What's Wrong With Judging Others, Part 2
In Part 1, we saw that judging others was inherently problematic because as humans we lack full knowledge of the person being judged, and we are not morally faultless ourselves. However, we were still left with the question of how we can address problems in the world, especially ones with people.
Let us assume that the person in question actually has some character flaw that needs to be fixed. If no such flaw really exists, then the judgment was mistaken, and we need to reconsider our powers of perception. If said flaw does exist, the question becomes: how should one go about attempting to help? The following is what Jesus had to say about judgment:
“Judge not, that you not be judged. For with the judgment you pronounce you will be judged, and with the measure you use it will be measured to you. Why do you see the speck that is in your brother’s eye, but do not notice the log that is in your own eye? Or how can you say to your brother, ‘Let me take the speck out of your eye,’ when there is the log in your own eye? You hypocrite, first take the log out of your own eye, and then you will see clearly to take the speck out of your brother’s eye.” (Matt 7.1-5)
Most people who read this passage stop with verse 1. They read the part that says “Don’t judge” and don't bother finishing the section. Jesus’ commandment on judging is not simply to never judge; rather, He said not to be hypocritical. That does not mean we have to pretend that everything everyone does is OK; it means we need to make sure we are not guilty of the same thing.
Before accusing others, we need to take a look in the mirror.
We need to seriously examine ourselves first to make sure we don't do the same thing we see as wrong in others. This is not easy. Anyone who has ever seen or heard themselves on a recording before knows it is not fun. No one likes how they look or sound. Looking at yourself in a moral mirror, however, is much harder.
Nevertheless, Jesus’ command is to address our own faults before we try to address others’. Given the imperfection in all of us, actually doing this means that we will spend nearly all of our time working on our own problems. Fixing a problem such as a bad temper or talking about others behind their backs takes a long time to solve. In all likelihood, mastering a deficiency will take years.
Focusing on our own faults not only makes us better people, but it changes our attitudes.
If we actually make real changes in our own lives, the following conversations will look different. Instead of saying, “You’re wrong and you need to change,” we will be more like “I’ve walked that path, but there is a better way. Let me help you and walk through it with you.”
These may or may not be welcome words, but the attitude behind them is very different from one that carries the implication “I’m better than you.” These words say “I’ve been where you are, and I would like to help, if you will let me.”
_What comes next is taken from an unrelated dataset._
First-principles data

Calculations on wurtzite-derived beta-copper gallium oxide (uniaxial [001] strain of -1.6%) with mBEEF yield a calculated VBM–CBM gap of 0.29 eV. Experimentally, CuGaO2 (Pna21) has an optical gap of 1.47 eV (at an unstated temperature, by diffuse reflectance, on a powder). Calculations on tetragonal Ba<sub>2</sub>IrScO<sub>6</sub> (I4/mmm) with DFT (PBEsol) yield a calculated VBM–CBM gap of 0.00 eV. Calculations on MgZn6Te7 (R3m) with hybrid DFT (HSE06) (remark: doubtful: the k-mesh, or the interpolation on it, may be too coarse) yield a calculated VBM–CBM gap of 2.26 eV. Calculations on orthorhombic Hf<sub>2</sub>Zn<sub>3</sub>Al<sub>3</sub> (Pmmm) with DFT (PBEsol) yield a calculated VBM–CBM gap of 0.00 eV. With DFT (r2SCAN), we obtain for tetragonal CsRbIrCl<sub>4</sub>Br<sub>2</sub> (I-4m2) ((001) in-plane biaxial strain of +3.6%) a calculated VBM–CBM gap of 0.00 eV. With HSE06@PBE, we obtain for orthorhombic W<sub>3</sub>MoO<sub>12</sub> (Pmm2) a calculated VBM–CBM gap of 1.99 eV. With PBEsol0, we obtain for tetragonal germanium diselenide (P4<sub>1</sub>2<sub>1</sub>2) a calculated VBM–CBM gap of 2.69 eV. As measured, GeSe2 (amorphous) has an optical gap of 2.25 eV. Calculations on RuAg6Pd2 (Immm) (on the lattice of RuPd2Pt6) with DFT (PBEsol) yield a calculated VBM–CBM gap of 0.00 eV. Calculations on cubic MnPtNiGa (F-43m) (at 4 GPa) with DFT (PBEsol) yield a calculated VBM–CBM gap of 0.00 eV. Calculations on trigonal AsAl<sub>3</sub>N<sub>2</sub>P<sub>2</sub> (P3m1) with DFT (PBEsol) yield a calculated VBM–CBM gap of 0.00 eV. With DFT (PBEsol), we obtain for Ba3Mg2Cu2Bi4 (P-3m1) (+1% biaxial strain in the (0001) plane) a calculated VBM–CBM gap of 0.00 eV. Calculations on cubic CoNiAs (F-43m) with WC yield a calculated VBM–CBM gap of 0.00 eV. With RS-DDH, we obtain for HgZn4S3Se2 (Imm2) a calculated VBM–CBM gap of 1.89 eV. Calculations on Y3CuAg2Sn3 (P-62m) with DFT (r2SCAN) yield a calculated VBM–CBM gap of 0.00 eV. With hybrid DFT (HSE06), we obtain for tetragonal Pd<sub>2</sub>AgCu<sub>3</sub> (I4/mmm) a calculated VBM–CBM gap of 0.00 eV. Calculations on orthorhombic HgCd<sub>2</sub>SnS<sub>4</sub> (Cmmm) (lattice fixed to that of HgPb<sub>2</sub>SnS<sub>4</sub>) with hybrid DFT (HSE06) yield a calculated VBM–CBM gap of 0.00 eV. Calculations on NdHI2 (R3m) with HSE06+D3(BJ) (remark: not the ground state) yield a calculated VBM–CBM gap of 0.00 eV. Calculations on tetragonal Al<sub>4</sub>BAs<sub>5</sub> (I-4m2) with optB88-vdW yield a calculated VBM–CBM gap of 1.10 eV. Calculations on SrMg2Sb2O8 (R-3) with SCAN+rVV10 yield a calculated VBM–CBM gap of 2.52 eV. Calculations on hexagonal Cu<sub>10</sub>AlIn (P-62m) ((0001) in-plane biaxial strain of +1%) with DFT (r2SCAN) yield a calculated VBM–CBM gap of 0.00 eV. Calculations on tetragonal Zn<sub>4</sub>Ag<sub>3</sub> (I4/mmm) with DFT (PBEsol) yield a calculated VBM–CBM gap of 0.00 eV. Calculations on Ni2CuAl4 (R-3m) with DFT (PBEsol) yield a calculated VBM–CBM gap of 0.00 eV. Calculations on rhombohedral Zr<sub>3</sub>In<sub>2</sub> (R-3m) (at 2 GPa) with DFT (r2SCAN) yield a calculated VBM–CBM gap of 0.00 eV. With AM05, we obtain for hexagonal Ti<sub>4</sub>AlN<sub>3</sub> (P6<sub>3</sub>/mmc) a calculated VBM–CBM gap of 0.00 eV. In experiments on Ti4AlN3 (P63/mmc), the band gap is 0 eV (a metal, no gap). Calculations on C4H6AuF6N2P (Pa-3) (-2% uniaxial strain along [110]) with HISS+SOC (remark: doubtful: the cells may differ in a second way, such as a distortion that only some of them made, so their differences needn't come from the stated change) yield a calculated VBM–CBM gap of 6.01 eV. Calculations on A15 Mo3Si (Pm-3n) (-3% uniaxial strain along [001]) with hybrid DFT (HSE06) yield a calculated VBM–CBM gap of 0.00 eV. Experimentally, unstrained Mo3Si (Pm-3n) has a band gap of 0 eV (a metal, no gap). Calculations on LaCo2Ga2 (P4/nmm) with r²SCAN+rVV10 yield a calculated VBM–CBM gap of 0.00 eV. With optB88-vdW, we obtain for YCuSi (P4/nmm) (at 1.5 GPa) a calculated VBM–CBM gap of 0.00 eV. Calculations on MgGaSbS (R3m) (on the lattice of CdGaSbS) with DFT-LDA yield a calculated VBM–CBM gap of 0.62 eV. With hybrid DFT (HSE06), we obtain for tetragonal ZnRhSi<sub>2</sub> (P4/nmm) (uniaxial [010] strain of +3%) a calculated VBM–CBM gap of 0.00 eV. With DFT (r2SCAN), we obtain for orthorhombic Mg<sub>3</sub>RuPd<sub>2</sub>InPb<sub>2</sub> (Amm2) (lattice fixed to that of Mg<sub>3</sub>RuPd<sub>2</sub>InGe<sub>2</sub>) a calculated VBM–CBM gap of 0.00 eV. With r²SCANh, we obtain for rhombohedral H<sub>6</sub>VO<sub>3</sub>F<sub>3</sub> (R3m) (at 1.5 GPa) a calculated VBM–CBM gap of 2.75 eV.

Yes, people do wrong things. No, I don’t think we should ignore when others do wrong - in no small part because their actions affect all those around them. No action is entirely personal; everything we do affects others.
However, what we need to remember is that if we want to make a positive difference (instead of a negative one), we need to be free from the problem ourselves. Not only will this allow us to see clearly, but it will also make us much more empathetic to the person(s) we are trying to reach, which is good for everyone.